Ok, but then you have a text file and you can read directly into QString implicitely converting from byte array using QFile::readAll() :) The question is about "binary" file. Does the author want to show hexadecimal representation of the file or textual one?

Conel
12th June 2008, 10:12
Ok, but then you have a text file and you can read directly into QString implicitely converting from byte array using QFile::readAll() :) The question is about "binary" file. Does the author want to show hexadecimal representation of the file or textual one?

Well, file is always sequence of bytes, so text file is also "binary". The problem is that text can be encoded with UTF-16, for example, and in this case one character of text will be represented by two bytes in file. And if you implicitely convert byte array obtained by QFile::readAll() into QString then you'll not get correct text in QString because as far as I remember implicit conversion assumes that byte array contains text encoded with ASCII.

So, actually to answer the question from jaca we need to know is the file he is going to read "pure binary" or "text binary".

If file always is "text binary" then the only thing we need to know - encoding. There are some ways to detect the encoding automatically (like MSWord does when opening .txt file).

If file is "pure binary" then it does not contain text and there is no sense to convert it contents into QString. In that case its contents can be shown as a sequence of hex symbols like 'FF 8C 0A 0D'.

I think that attaching example file would clarify the problem :-)

wysota
12th June 2008, 11:44
Well, file is always sequence of bytes, so text file is also "binary".
This is an academic talk. We all know what is known as "binary" and what is known as "text".


And if you implicitely convert byte array obtained by QFile::readAll() into QString then you'll not get correct text in QString because as far as I remember implicit conversion assumes that byte array contains text encoded with ASCII.
No, that is not true. By default the local 8 bit encoding is used which is correct in most cases. Otherwise you can simply set a proper codec prior to reading the string.

patrik08
12th June 2008, 12:34
I have a binary file but I do not know what is written in it.
How do I read a binary file byte to byte and convert to String (QString)?
I do not know how this file is formatted, so it must convert this file to text.
Thanks.

Each binary file having a signature.... / QDataStream having a nummer (on my case!)

This function was introduced in Qt 4.1.



QIODevice::peek(4).contains("PNG"); /* pngimage */
QIODevice::peek(4).contains("GIF"); /* gifimage */
QIODevice::peek(4).contains("MZ"); /* executable */

QIODevice::peek(4).contains("<"); /* xml.xhtml, or xmldialect and open as text */




replace QIODevice by QFile or what else...

Conel
12th June 2008, 12:55
This is an academic talk. We all know what is known as "binary" and what is known as "text".

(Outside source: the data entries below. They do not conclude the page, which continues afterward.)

Co 6.594 11.79 10.212
Fe 2.129 4.929 10.307
Co 8.811 1.971 11.54
B 7.321 3.402 11.531
Co 8.818 8.863 11.549
B 1.39 10.294 11.539
B 7.33 10.302 11.528
Fe 1.42 0.025 11.605
Fe 7.349 0.016 11.566
B 1.373 3.399 11.565
Sm 4.367 3.364 11.564
Fe 8.812 4.899 11.556
Fe 1.402 6.94 11.609
Sm 4.378 6.854 11.623
Fe 7.34 6.934 11.574
Sm 4.358 10.262 11.56
Fe 8.828 11.797 11.555
Sm 4.389 13.741 11.626
Sm 4.342 6.835 16.631
Sm 4.348 13.749 16.631
Fe 1.358 0.049 16.684
Fe 7.322 0.043 16.665
Co 8.767 1.984 16.708
B 1.335 3.404 16.697
Sm 4.316 3.361 16.699
B 7.282 3.405 16.701
Fe 8.766 4.895 16.693
Fe 1.351 6.922 16.691
Fe 7.309 6.915 16.675
Co 8.778 8.874 16.698
Sm 4.323 10.242 16.695
B 1.345 10.295 16.697
B 7.305 10.302 16.684
Fe 8.786 11.804 16.681
Co 2.072 4.902 17.947
Co 2.096 11.824 17.936
Co 2.033 1.989 18.016
Fe 6.587 4.9 18.009
Co 2.054 8.835 17.999
Co 6.594 8.836 18.004
Fe 6.559 11.847 17.958
Co 6.591 1.979 18.053
Fe 2.942 0.028 19.127
B 5.806 3.418 19.118
Fe 2.958 6.879 19.121
Fe 5.705 0.049 19.224
B 2.835 3.449 19.205
Fe 5.711 6.898 19.165
Sm 8.801 6.932 19.23
B 2.774 10.315 19.223
B 5.827 10.308 19.187
Sm 8.829 13.786 19.21
Co 4.38 2.064 19.259
Sm 8.686 3.45 19.331
Fe 4.38 4.819 19.315
Co 4.325 8.947 19.267
Sm 8.791 10.353 19.288
Fe 4.301 11.738 19.256
Co 6.452 11.825 20.319
Co 2.271 1.962 20.377
Fe 2.158 5.012 20.401
Co 2.235 8.787 20.382
Co 6.439 8.856 20.389
Fe 2.217 11.924 20.427

A (043) slab (16 B, 32 Co, 32 Fe and 16 Sm atoms, net moment 0.9 μB), relaxed in r2SCAN with the first 36 atoms held:
96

No, that is not true. By default the local 8 bit encoding is used which is correct in most cases. Otherwise you can simply set a proper codec prior to reading the string.

jaca says about 'binary' file which can be somehow 'formatted'. That's why I concluded that actually he speaks about 'text' file which looks like binary.

BTW, from Qt help:

QString::QString ( const QByteArray & ba )
Constructs a string initialized with the byte array ba. The given byte array is converted to Unicode using fromAscii()

QString & QString::operator= ( const QByteArray & ba )
This is an overloaded member function, provided for convenience.
Assigns ba to this string. The byte array is converted to Unicode using the fromAscii() function.

(*sorry for 'academic' talks*)

wysota
12th June 2008, 15:05
Ok, let's continue the academic talks :)


void QTextCodec::setCodecForCStrings ( QTextCodec * codec ) [static]
Sets the codec used by QString to convert to and from const char * and QByteArrays. If the codec is 0 (the default), QString assumes Latin-1.

Also if you take a look at the implementation of fromAscii() you will see a confirmation that it by default converts from... latin-1 :)

jaca
12th June 2008, 18:47
I find the format of my file. It is a format segy. This format contains byte textual and binary.
Can anyone help me understand this format? Link below:
http://www.seg.org/SEGportalWEBproject/prod/SEG-Publications/Pub-Technical-Standards/Documents/seg_y_rev1.pdf
Thanks

Conel
13th June 2008, 17:08
Also if you take a look at the implementation of fromAscii() you will see a confirmation that it by default converts from... latin-1 :)

Yes, fromAscii == Latin-1 by default. But generally speaking Latin-1 != Local8Bit, and previously you said that


No, that is not true. By default the local 8 bit encoding is used which is correct in most cases.


I find the format of my file. It is a format segy. This format contains byte textual and binary.
Can anyone help me understand this format? Link below:
http://www.seg.org/SEGportalWEBproje...seg_y_rev1.pdf

According to spec this format is used in geophysical industry. The question now is why and what do you want to convert in QString?

It contains textual and binary parts, and offsets of these parts are clearly described in spec, so you may easily extract them. Textual parts encoded with EBCDIC encoding (correspondence between EBCDIC chars and ASCII chars is provided as a table at the end of the spec) so they can be converted to QStrings.

Is that what you need?

jaca
13th June 2008, 20:07
I'm trying to read the file and put the values in a QTableView or QTableWidget. I thought that converting to QString could better understand what it contains.
I need to read this file without necessarily convert to QString, but I have no idea of how to do that. Binary file is complicated. Read textual parts would be a good start.

jaca
13th June 2008, 23:05
I convert the textual parts using the command:
dd conv=ascii if=t291_migfin_b90.sgy of=t291_migfin_b90.txt
The textual parts I understood correctly, but I need the other values.
If someone has an interest in seeing the file t291_migfin_b90.sgy can send by e-mail. The file has 5.2M
Thanks